Calculating the eigenvalues of the Laplacian numerically I am trying to find the eigenvalues of the Laplacian operator, or in other words, solve the Helmholtz equation
$\nabla^2f=\lambda f$
on a compact 2D domain (comes from a quantum mechanics particle-in-a-box problem). If the domain were a square or a circle, the eigenvalues would be straightforward to obtain analytically. However, on more complicated shapes, hopes of analytical solution break down - I would threfore like to calculate the spectrum (let's say the first 20 eigenvalues) numerically.
It is almost certain that there is an estabilished method to solve the problem and I am just missing the right keyword. I know that the smallest eigenvalue can be found by something like the variational method, but if I am right, that does not allow one to calculate the rest of the spectrum. Is there a method that can do that?
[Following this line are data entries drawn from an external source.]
Estimates, from a fitted model

Columns: ML-estimated bandgap [electron volts]; ML-estimated highest zone-centre phonon frequency [cm⁻¹]; ML-estimated θ_D [K]; ML-estimated volume per atom [Å³]; ML-estimated Knoop hardness [GPa]
Bi1 K2 Li3 S7 Y2 2.11 367 285 23 2.02
Ag2 Ge1 S4 Zn1 2.54 395 254 21 2.49
Ge3 K2 Mg1 Se8 2.21 351 179 28 1.75
Al3 Pr1 S6 2.89 491 341 21 3.69
Pb$_{0.9}$Cd$_{0.1}$Te 0.35 45.8 167 33 0.430
Ba1 P2 Si1 1.85 514 297 25 5.9
LiCr0.31Mn1.69O4 1.32 685 510 10.1 7.2
Tl$_{1.99}$Rb$_{0.01}$Hg$_{3}$Te$_{4}$ 0.92 171 107 31 0.62
In1 O1 Te2 Tl1 0.89 472 143 28 1.34
K3 Mo1 O7 3.16 907 277 15.7 1.58
Ca1 In5 K1 O9 (P2$_{1}$/c, No. 14) 3.40 658 387 13.6 6.9
Ga$_{0.2}$Cu$_{3.8}$P$_{2}$O$_{9}$ (P$\bar{1}$, No. 2) 2.65 1157 439 11.2 6.3
K0.9Rb0.1Cu2BiS3 1.32 333 218 22 1.44
Ge1 S7 Sb2 Tl2 Zr1 1.68 397 201 26 0.95
Ba3 Na2 S12 Si4 4.12 612 254 25 2.42
Ba3Y2(PS4)4 3.39 591 252 25 2.38
Cu$_{0.88}$Ga$_{0.815}$Ge$_{0.17}$S$_{1.8}$Te$_{0.2}$ 1.95 385 325 19.7 3.98
AgIn$_{0.95}$Y$_{0.05}$O$_{2}$ 2.84 620 293 14.6 4.55
Ge2 O1 Te3 0.98 660 166 29 2.25
Al$_{0.95}$Ga$_{0.05}$Ag$_{1.75}$Sb$_{5.75}$Se$_{11}$ 1.02 295 170 26 1.12
H12 La4 Mn3 O30 P6 5.28 2551 416 10.9 3.59
Ti$_{0.6}$Ge$_{0.4}$N (Fm$\bar{3}$m, No. 225) 1.12 649 599 11.0 13.4
I-4 Cu2Zn0.4Cd0.6SnS4 1.38 353 282 21 2.77
H4HgO2Rb2Se2 2.33 2273 159 19.3 0.93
ML estimates

- BaO6SeSi (P312): ML-hybrid DFT (HSE06) reflectance below the gap 0.08
- MgO7Si2Sr2 (P-421m): ML-PBEsol+U largest longitudinal e 0.1 C/m²
- Rb2MnP2S6 (P21/c): ML-r2SCAN+rVV10 longitudinal sound speed 3.6 km/s
- AlC2Hf4Se (P-6m2): ML-DFT (r2SCAN) states at the Fermi level 0.19 per eV per atom
- Ba2Ga3Ir (Fmmm): ML-DFT (r2SCAN) elastic constant (C12) 35 GPa
- AlBaGe8InMg4Rb (R-3m): ML-DFT (r2SCAN) states at the Fermi level 0.22 per eV per atom
- body-centered cubic V(110)/hexagonal V2AlC(0001) stack: ML-r2SCAN+rVV10 shortest distance across 2.5 Å
- ZrTa2Ge (P4/nmm): ML-DFT (r2SCAN) zero point energy 29 meV/atom
- MoNb5Ru4 (P4/mmm): ML-DFT (r2SCAN) interband ε2 (0.75 eV) 58
- non-crystalline Hf0.83Si0.1Zr0.07O0.86N0.76: ML-r2SCAN with HSE06's shift (remark: a learned potential made the glass; this method failed a lab check) refractive index at 633 nm 2.41
- Ba2Ca3O12Ra4Sr3 (P21/c): ML-DFT (r2SCAN) volume 19 Å³/atom
- Sc3FeSiS7 (P63): ML-DFT (r2SCAN) transverse sound speed 3.3 km/s
- Al2As3Ga (Cc), arsenic-on-aluminum antisite, under the most favorable growth conditions for the defect: ML-r2SCAN+rVV10 with HSE06 band edges (remark: further charges may be stable) formation energy with Fermi level at valence band top (charge 0) 1.8 eV
- H2Sn2Te (R-3m): ML-r2SCAN+rVV10 shifted to the HSE06 gap refractive index at 589 nm (across c) 5.0
- Sr3AlInFe2Ir2O12 (Fdd2): ML-r2SCAN+rVV10 mean phonon frequency 337 cm-1
- Ba2CuFePb2Se6 (Pnc2): ML-r2SCAN+U magnetisation 0.00 T
- CaF2SbSr (I4mm): ML-DFT (r2SCAN) states at the Fermi level 0.14 per eV per atom
- Ag4LuH7 (R3m): ML-r2SCAN shifted to the HSE06 gap onset of direct absorption at 1 per μm 2.8 eV
- HfN4Na2U (P2/m): ML-DFT (r2SCAN) distance to the next conduction band 0.3 eV
- Al3La3O12Sc2 (Ia-3d): ML-DFT (r2SCAN) distance to the next conduction band 0.2 eV
- Ba2AgNbO6 (Fm-3m), at 300 K: ML-DFT (r2SCAN) four phonon percent of heat carrying phonons scattering 13
- S5Sc6Se (P-3m1): ML-DFT (r2SCAN) interband ε2 (5 eV) 5.4
- HfZr3S6 (C2/m): ML-DFT (r2SCAN) reflectance (633 nm) 40 %
- Ni2MgSi (P4/mmm): ML-DFT (r2SCAN) interband ε2 (0.75 eV) 17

ML estimates for known or invented materials

ML-r2SCAN meta-GGA gives RuSb in contact with GaN(10-10) an interface energy E_int of 1.72 J/m^2.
Estimates, from a fitted model

Each compound, then its ML-estimated volume per atom [Å³]
Li2FeCuGe6N6 is 13.50
LiBaF$_{4}$ is 13.85
Cu$_{0.45}$Zn$_{0.05}$GePb$_{1.75}$S$_{4}$ is 23.6
CoAg$_{2}$GeSe$_{4}$ is 23.8
Ni$_{3}$Mg$_{2}$Sb is 14.81
Na2B5PO11 is 10.69
ZnAl$_{8}$Yb$_{2}$O$_{16}$ is 10.10
ZnP4 is 18.55
VCaH$_{5}$O$_{6}$ is 9.70
Er(MnGe)2 is 17.18
K$_{3}$P$_{2}$Ag$_{3}$Se$_{8}$ is 26.9
Hf3CuO (Cmcm) is 15.89
SrH$_{2}$Se$_{2}$O$_{4}$ is 14.17
Bi$_{2}$HfSe$_{2}$I$_{6}$ is 36.5
BiCo$_{2}$FeO$_{6}$ is 11.42
Pb$_{2}$Rb$_{2}$O$_{5}$ (Pnma) is 18.63
CaCs$_{2}$Ge is 44.8
ScAl4Cu3O12 is 8.76
CuLa$_{7}$PS$_{7}$Br is 25.2
PrNO$_{4}$ is 12.93
YCa$_{3}$KTe$_{7}$O$_{19}$ is 16.58
H$_{6}$SnSeC$_{2}$OF$_{2}$ (P$\bar{1}$) is 12.19
RhRbCs$_{2}$F$_{6}$ is 19.51
CsMnI2.4Br0.6 is 39.4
Machine-learning estimates for known or invented materials.

Calculations on the Ga0.625In0.375P/GaP0.125As0.875 heterojunction on GaAs(001) with ML-HSE06 + spin-orbit coupling (remark: this method failed a lab check) yield a CBM of GaAs0.875P0.125 relative to In0.375Ga0.625P of -0.16 eV.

 A: As David mentioned in the comments, your question boils down to what numerical methods you can use for PDE on irregularly-shaped domains.
Before you think about what kind of numerical method you use, you're going to have to figure out how you'll represent the domain.
You will probably need to use a mesh generator (see Triangle and gmsh).
This step will take longer than you think.
Many of the methods that you'll encounter are one type of Galerkin method or other, which includes the Ritz-Galerkin or variational methods that you mentioned.
Galerkin-type methods turn a linear elliptic PDE $\mathscr Au = f$ for a function $u$ into a finite-dimensional linear system $AU = F$ for the vector $U$ of coefficients of an approximate solution with respect to a basis $\{\phi_1, \ldots, \phi_n\}$ of your choosing.
Galerkin-type methods differ in what kinds of bases they use and how they form the matrix $A$.
Personally, I'm partial to the finite element method, which is one particular choice but not the only one.
If you want a reference, my favorite introductory book on the subject is Understanding and Implementing the Finite Element Method.
Once you've discretized the problem, you can then approximate the eigenvalues by solving $AU = \lambda U$ for $U$, $\lambda$ using any off-the-shelf tool like SLEPc, scipy, arpack, etc.
SLEPc has a nice implementation of LOBPCG which is particularly well-suited to finding the smallest few eigenvalues.
I've written a bit about using the finite element method to compute the eigenvalues of the Laplacian on compact domains using the software package Firedrake on my website:
Weyl's law, Yau's conjecture, and Kac's conjecture.
(By way of full disclosure, I'm a developer of Firedrake and a downstream application, so take my recommendation with a grain of salt.)